By Mahlia Lindquist
Indeed, for years the dynamic between us was akin to a yard with an electronic doggie fence, which kept me in and distractions out. I am on the high side of social without an obvious sort of maternal bent and the girls charming and seemingly easygoing, so most people who know us were unaware of the invisible fence. Even I was only subconsciously aware of the electrified barrier surrounding our happy home. But it was there.
Dylan and Zoe have always had a way of silently communicating to me their disapproval over a person or situation. They have been at, at best, indifferent to any man I have dated. I had a law practice for a few years, but their pointed silence when I was unavailable to them because of work made me feel the neglectful parent and hesitant to work more than part-time.
Undoubtedly, as with most prisons, mine was mostly of my own construct. The truth is that I didn’t like practicing law, and after divorcing didn’t have the stomach for a long term relationship. The kids were a convenient excuse to avoid dealing with my own s****. My daughters are smart, funny, irreverent, kind, travel well, and delightful company, all of which I find to be high value attributes, and so I mostly didn’t miss having a satisfying career or partner. Ignoring the possibility that we may have been codependent, the electric fence actually served all three of us fairly well. At least it seemed to until recently.
Now, the girls routinely point out men who might make good “step-daddies.” The step-daddy reference has been a longstanding joke between us, but now they mention it so often I actually think they are serious. They also keep asking me what I am going to do. It could be my imagination, but I have detected a note of fear in their inquiries—fear of having a needy mom.
As someone who sees herself as active, independent and competent with varied interests and a network of awesome friends, I hope that my imagination is wrong. But then I recall things I’ve said that could give cause for a needy person alert. Encouraging the girls to promise since they could barely talk that the three of us would live together forever, ever and ever sounds potentially needy. Musing that with so many cool women in the world it’s a shame I am not gay, and fantasizing aloud about being a sister-wife to my favorite straight couple, I must admit sounds just plain weird in retrospect. So, I just want to clarify: I was joking.
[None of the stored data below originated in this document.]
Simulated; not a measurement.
{"formula": "WNi12Ge3", "space_group": "P4/mmm", "property": "optical response and colour of a metal", "method": {"name": "r²SCAN", "program": "dft", "known_error": "In our tests on 21 metals, its reflectance near 633 nm missed the measured one by 4 percentage points in the median, but by 19 to 28 in copper, TiN and AuAl₂, and in an earlier test by 38 in VN."}, "notes": ["The spectrum is that of independent particles, without local fields or spin–orbit coupling. The free electrons' damping isn't calculated, but taken as 0.1 eV. The transitions between bands are smeared by 0.1 eV, and their lifetimes, which would smooth peaks and dips, are left out.", "A reflectance is a flat surface's at normal incidence, and the colour is that of its mirror reflection in daylight. They and ε are means over polarisations. The film is free-standing and has that mean ε, and the sunlight is AM1.5G. The sphere is far smaller than the wavelength, and a value for a range is a mean over photon energy.", "The lowest plasmon is taken as the first energy at which ε₁ rises through zero with an ε₂ under 2, or under 5 if that zero is sharp. The strongest peak of energy loss can lie far higher. Over 8 eV ε₁ often grazes zero, so the plasmon can be many eV wide, and another zero could have counted. Its energy hasn't been tested against measurement."], "values": {"unscreened_plasma_energy_of_free_electrons_eV": 2.44, "least_unscreened_plasma_energy_over_polarisations_eV": 1.37, "polarisation_of_plasmon_and_onset": "across c", "lowest_plasmon_eV": 18.37, "interband_onset_eV": null, "reflectance_percent": {"450 nm": 57, "550 nm": 61, "633 nm": 67, "650 nm": 68}, "permittivity_at_633_nm": {"ε1": -11, "ε2": 30}, "interband_ε2": {"0.5 eV": 45, "0.75 eV": 48, "1 eV": 51, "1.25 eV": 59, "1.5 eV": 52, "2 eV": 28, "3 eV": 15, "5 eV": 8.9}, "plasmonic_quality_−ε1/ε2_at_633_nm": 0.37, "colour_CIELAB": {"L*": 83, "a*": 1, "b*": 4, "C*": 4}, "sunlight_absorbed_by_an_opaque_piece_percent": 36, "daylight_through_a_10_nm_film_percent": 18, "width_of_hyperbolic_range_eV": 0.0, "absorption_of_a_small_sphere_in_water_um2_per_um3": {"400 to 700 nm": 13, "700 to 1350 nm": 2.6}, "mean_interband_ε2_from_800_to_2500_nm": 51}, "structure": {"cell": {"a": 3.552, "c": 14.202}, "sites": [["W", "1a", 0, 0, 0], ["Ni", "1c", 0.5, 0.5, 0], ["Ni", "1d", 0.5, 0.5, 0.5], ["Ni", "2h", 0.5, 0.5, 0.2505], ["Ni", "4i", 0, 0.5, 0.1257], ["Ni", "4i", 0, 0.5, 0.3759], ["Ge", "1b", 0, 0, 0.5], ["Ge", "2g", 0, 0, 0.2562]], "relaxed_in": "r²SCAN", "starting_structure": "a calculated one from the Alexandria database"}, "ground_state": {"method": "r²SCAN", "program": "dft", "energy_above_hull_meV_per_atom": 26, "magnetic_order": "none"}, "notes_on_the_results": {"notes": ["The free electrons' plasma energy is 2.44 eV (2.8 across c and 1.4 along c). The plasmon is given for light polarised across c, where the crystal conducts best. That polarisation's ε₁ first rises through zero at 0.43 eV, but with an ε₂ of 54 that is too damped to count as a plasmon. The lowest zero that is sharp, or has little loss, is the plasmon at 18.37 eV.", "Up to 8 eV, the mean ε₂ of the transitions between bands has a local peak of 59 at 1.3 eV. For light polarised across c, the ε₂ of the transitions between bands is already over 1 at 0.3 eV, the lowest energy that is looked at, so no onset is given. A clear window, in which it stays under 1 just above the plasmon, is looked for only where the plasmon lies under 5 eV.", "At 633 nm, depending on the polarisation, it reflects 69% across c and 64% along c, a contrast of 5 points.", "The absorption of a small sphere of it in water has no strong, clear peak between 0.5 and 5 eV, but rises to 54 μm² per μm³ by 5 eV. The sphere's plasmon needs ε₁ near −3.5 and a small ε₂.", "From 5.13 eV to 5.39 eV, ε₁ is negative for one polarisation and positive for another, and that is the widest of several such stretches. But to count as hyperbolic it has to be larger in size than ε₂ in both, and no such range is 0.05 eV wide. Within that stretch it comes nearest at 5.28 eV, where ε is 0.58 + 8.5i across c and −1.3 + 9.5i along c."]}, "run_times": {"this_property": ["r²SCAN single point with independent-particle optics (16 atoms, 324 k-points, 162-point k-mesh for the optics, 263 bands, k·p interpolation between the k-points): 2.4 min on 4 vCPUs (AMD EPYC)."]}}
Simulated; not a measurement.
{"formula": "Rh3CuZn2", "space_group": "Cmmm", "property": "relaxed structure and formation energy", "method": {"name": "r²SCAN", "program": "dft", "known_error": "On alloys and other crystals with few anions or none in our tests, it missed measured formation enthalpies by 0.05 eV per atom and volumes by 1.5% on average. Its competing phases and elements may have used any of our builds. Put on one zero, their energies agreed within 0.13 meV per atom in nine of ten, but about one magnetic run in fifty ended in another state."}, "notes": ["A learned potential took the relaxation's first steps, and DFT finished it. No distortion of lower symmetry was looked for, except any that an order of spins or orbitals brings, so the crystal may be unstable against one.", "The hull is built from a list of measured and predicted phases of these elements, in the same method. Most of those were relaxed by a learned potential and then loosely by DFT, which in a few left the potential's cell as it was.", "In our tests the cohesive energies of 22 transition metals missed by 0.4 eV per atom on average, and a compound carries its elements' errors in proportion.", "The states at the Fermi level are averaged over about 0.1 eV.", "A label such as Rh1 counts that element's sites, in the structure's order.", "The formation energy is relative to fcc Rh, fcc Cu and hcp Zn.", "Our list of phases has no other structure of this formula, so none was compared."], "caution": "Some of these results are doubtful; see the notes after them.", "values": {"formation_energy_eV_per_atom": -0.229, "energy_above_hull_meV_per_atom": 62, "cohesive_energy_eV_per_atom": 4.09, "band_gap_eV": 0.0, "states_at_fermi_level_per_eV_per_atom": 1.03, "unenhanced_sommerfeld_coefficient_mJ_per_K2_per_mol_of_atoms": 2.44, "density_g_per_cm3": 10.61, "volume_Å3_per_atom": 13.12, "magnetic_order": "ferromagnetic", "kind_of_order_is_decided_in_this_method": false, "net_moment_μB_per_formula_unit": 0.56, "dimensions_of_bonding": 3, "is_polar": false, "nearest_neighbours_Å": {"Rh–Cu": 2.56, "Rh–Zn": 2.57}, "neighbours": {"Rh1": "6 Zn at 2.57 Å, 2 Cu at 2.57 Å and 6 Rh (1 at 2.96, 1 at 2.97 and 4 at 2.98 Å)", "Rh2": "3 Cu at 2.56 Å, 5 Zn (1 at 2.57, 3 at 2.58 and 1 at 2.59 Å) and 6 Rh at 2.93 to 3.00 Å", "Cu": "8 Rh (6 at 2.56 and 2 at 2.57 Å), 4 Zn (2 at 2.96 and 2 at 2.98 Å) and 2 Cu at 2.98 Å", "Zn1": "8 Rh at 2.57 Å, 2 Zn at 2.96 Å and 4 Cu at 2.98 Å", "Zn2": "8 Rh (4 at 2.57 and 4 at 2.59 Å) and 6 Zn (2 at 2.96 and 4 at 2.98 Å)", "Zn3": "8 Rh (2 at 2.57 and 6 at 2.58 Å), 2 Cu at 2.96 Å and 4 Zn at 2.98 Å"}, "lowest_mixture_of_other_formulas": [{"formula": "RhZn", "space_group": "Pm-3m", "share_of_atoms": 0.667, "formation_energy_eV_per_atom": -0.436, "structure_is_from": "the Materials Project"}, {"formula": "Cu", "share_of_atoms": 0.167}, {"formula": "Rh", "share_of_atoms": 0.167}], "energy_above_that_mixture_meV_per_atom": 62}, "structure": {"cell": {"a": 4.209, "b": 12.631, "c": 5.925}, "sites": [["Rh", "4k", 0, 0, 0.2495], ["Rh", "8n", 0, 0.3325, 0.2472], ["Cu", "4i", 0, 0.1666, 0], ["Zn", "2b", 0.5, 0, 0], ["Zn", "2c", 0.5, 0, 0.5], ["Zn", "4j", 0, 0.1666, 0.5]], "relaxed_in": "r²SCAN", "before_relaxation": {"source": "a calculated one from the Alexandria database", "space_group": "Cmmm", "cell": {"a": 4.267, "b": 12.799, "c": 6.014}, "sites": [["Rh", "4k", 0, 0, 0.2499], ["Rh", "8n", 0, 0.3324, 0.2473], ["Cu", "4i", 0, 0.1667, 0], ["Zn", "2b", 0.5, 0, 0], ["Zn", "2c", 0.5, 0, 0.5], ["Zn", "4j", 0, 0.1665, 0.5]]}}, "notes_on_the_results": {"notes": ["The magnetic order is undecided, since the lowest states are too close to rank with confidence. DFT often gives a metal weak moments that the real one lacks, so this one's may not be real."]}, "run_times": {"relaxation_and_ground_state": ["The learned potential PET-MAD, first guess at the structure, which DFT may not use (12 atoms): 10 s on 4 vCPUs (AMD EPYC).", "r²SCAN single point, 10 runs (12 atoms): from 27 s (72 k-points, spin-polarised) to 82 s (192 k-points, spin-polarised, light settings) on 4 vCPUs (Intel Xeon), summing to 7.8 min.", "r²SCAN single point, 28 runs (spin-polarised): from 15 s to 1.9 min (both of those: 24 atoms, 96 k-points, light settings) on 16 vCPUs, summing to 19 min.", "r²SCAN relaxation (12 atoms, 270 k-points, spin-polarised, 5 steps): 19 s on 16 vCPUs (Intel Xeon).", "r²SCAN single point with band energies (12 atoms, 540 k-points, bands at 244 k-points, spin-polarised): 70 s on 16 vCPUs (Intel Xeon).", "Together these used 6.0 vCPU-hours."]}}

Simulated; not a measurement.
{"formula": "LaHfCu", "space_group": "P4/nmm", "property": "optical response and colour of a metal", "method": {"name": "r²SCAN", "program": "dft", "known_error": "In our tests on 21 metals, its reflectance near 633 nm missed the measured one by 4 percentage points in the median, but by 19 to 28 in copper, TiN and AuAl₂, and in an earlier test by 38 in VN."}, "notes": ["The spectrum is that of independent particles, without local fields or spin–orbit coupling. The free electrons' damping isn't calculated, but taken as 0.1 eV. The transitions between bands are smeared by 0.1 eV, and their lifetimes, which would smooth peaks and dips, are left out.", "A reflectance is a flat surface's at normal incidence, and the colour is that of its mirror reflection in daylight. They and ε are means over polarisations. The film is free-standing and has that mean ε, and the sunlight is AM1.5G. The sphere is far smaller than the wavelength, and a value for a range is a mean over photon energy.", "r²SCAN puts the filled d bands of Cu too high, so any transitions from them begin too low, in a true metal by some tenths of an eV. r²SCAN misplaces the f levels of La, so the transitions from or to them are unreliable.", "The lowest plasmon is taken as the first energy at which ε₁ rises through zero with an ε₂ under 2, or under 5 if that zero is sharp. The strongest peak of energy loss can lie far higher. Over 8 eV ε₁ often grazes zero, so the plasmon can be many eV wide, and another zero could have counted. Its energy hasn't been tested against measurement."], "structure": {"origin_choice": 2, "cell": {"a": 3.338, "c": 12.41}, "sites": [["La", "2c", 0.25, 0.25, 0.1319], ["Hf", "2c", 0.25, 0.25, 0.421], ["Cu", "2c", 0.25, 0.25, 0.6926]], "relaxed_in": "r²SCAN", "starting_structure": "a calculated one from the Alexandria database"}, "values": {"unscreened_plasma_energy_of_free_electrons_eV": 4.63, "least_unscreened_plasma_energy_over_polarisations_eV": 2.39, "polarisation_of_plasmon_and_onset": "across c", "lowest_plasmon_eV": 12.32, "interband_onset_eV": null, "reflectance_percent": {"450 nm": 56, "550 nm": 57, "633 nm": 61, "650 nm": 62}, "permittivity_at_633_nm": {"ε1": -7.1, "ε2": 19}, "interband_ε2": {"0.5 eV": 48, "0.75 eV": 48, "1 eV": 37, "1.25 eV": 30, "1.5 eV": 26, "2 eV": 18, "3 eV": 12, "5 eV": 7.0}, "plasmonic_quality_−ε1/ε2_at_633_nm": 0.37, "colour_CIELAB": {"L*": 81, "a*": 3, "b*": 2, "C*": 3}, "sunlight_absorbed_by_an_opaque_piece_percent": 37, "daylight_through_a_10_nm_film_percent": 26, "width_of_hyperbolic_range_eV": 0.0, "absorption_of_a_small_sphere_in_water_um2_per_um3": {"400 to 700 nm": 17, "700 to 1350 nm": 4.9}, "mean_interband_ε2_from_800_to_2500_nm": 37}, "ground_state": {"method": "r²SCAN", "program": "dft", "energy_above_hull_meV_per_atom": 64, "magnetic_order": "none"}, "notes_on_the_results": {"notes": ["The free electrons' plasma energy is 4.63 eV (5.4 across c and 2.4 along c). The plasmon is given for light polarised across c, where the crystal conducts best. With the transitions between bands, the lowest plasmon lies at 12.32 eV, where that polarisation's ε₁ rises through zero and ε₂, with the free electrons' part, is 0.67.", "For light polarised across c, the ε₂ of the transitions between bands is already over 1 at 0.3 eV, the lowest energy that is looked at, so no onset is given. A clear window, in which it stays under 1 just above the plasmon, is looked for only where the plasmon lies under 5 eV.", "The absorption of a small sphere of it in water has no strong, clear peak between 0.5 and 5 eV, but rises to 74 μm² per μm³ by 5 eV. The sphere's plasmon needs ε₁ near −3.5 and a small ε₂.", "From 0.33 eV to 0.83 eV, ε₁ is negative for one polarisation and positive for another, and that is the widest of several such stretches. But to count as hyperbolic it has to be larger in size than ε₂ in both, and no such range is 0.05 eV wide. Within that stretch it comes nearest at 0.60 eV, where ε is −65 + 45i across c and 33 + 69i along c."]}, "run_times": {"this_property": ["r²SCAN single point with independent-particle optics (6 atoms, 486 k-points, 132 bands, k·p interpolation between the k-points): 2.0 min on 4 vCPUs (Intel Xeon)."]}}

Nevertheless, given our current circumstances, what I am going to do with the rest of my life is a fair question. Dylan is in college, Zoe in high school, and I recently closed my law practice in Boulder. Zoe and I recently finished a yearlong visit to Mexico and moved back to my hometown of Miami, a place I left in a huff 13 years ago.
When asked, I refer to my time in Mexico as a sabbatical, though the term sabbatical is more of a euphemism for “an exploration of the ecstasy and the agony of drinking too much tequila too often.” Besides drinking tequila, I kept busy there with logistics: school for Zoe, housing, figuring out where to buy tofu and peanut butter without sugar and where to do yoga, and learning how to ask the housekeeper in Spanish not to run the dishwasher with just two coffee cups. All first world problems, I realize, but they kept me occupied.
Not having to deal with the logistics of being an expat has freed up a lot of time. My Miami friends are professionals with actual jobs and so can’t drink tequila with me on a regular basis. Besides, even tequila gets old after awhile and it’s just not the same when not in Mexico. Suggestions that I practice law in Miami triggers in me an involuntary gag reflex, so I have decided to listen to my body for once and have nixed going back to law.
A few friends suggested I start a blog or write a book. They may as well have said, Mahlia, other then being a lawyer, you have no tangible skills — which is true. I have no idea what I might write about that someone besides my mom will want to read, but I am going to try.
As a first step, with this first blog entry under my belt, when someone asks me what I do, I am going to say, “I’m a writer.” It sounds almost as legit as “I’m on sabbatical” and will hopefully help ease the minds of my children.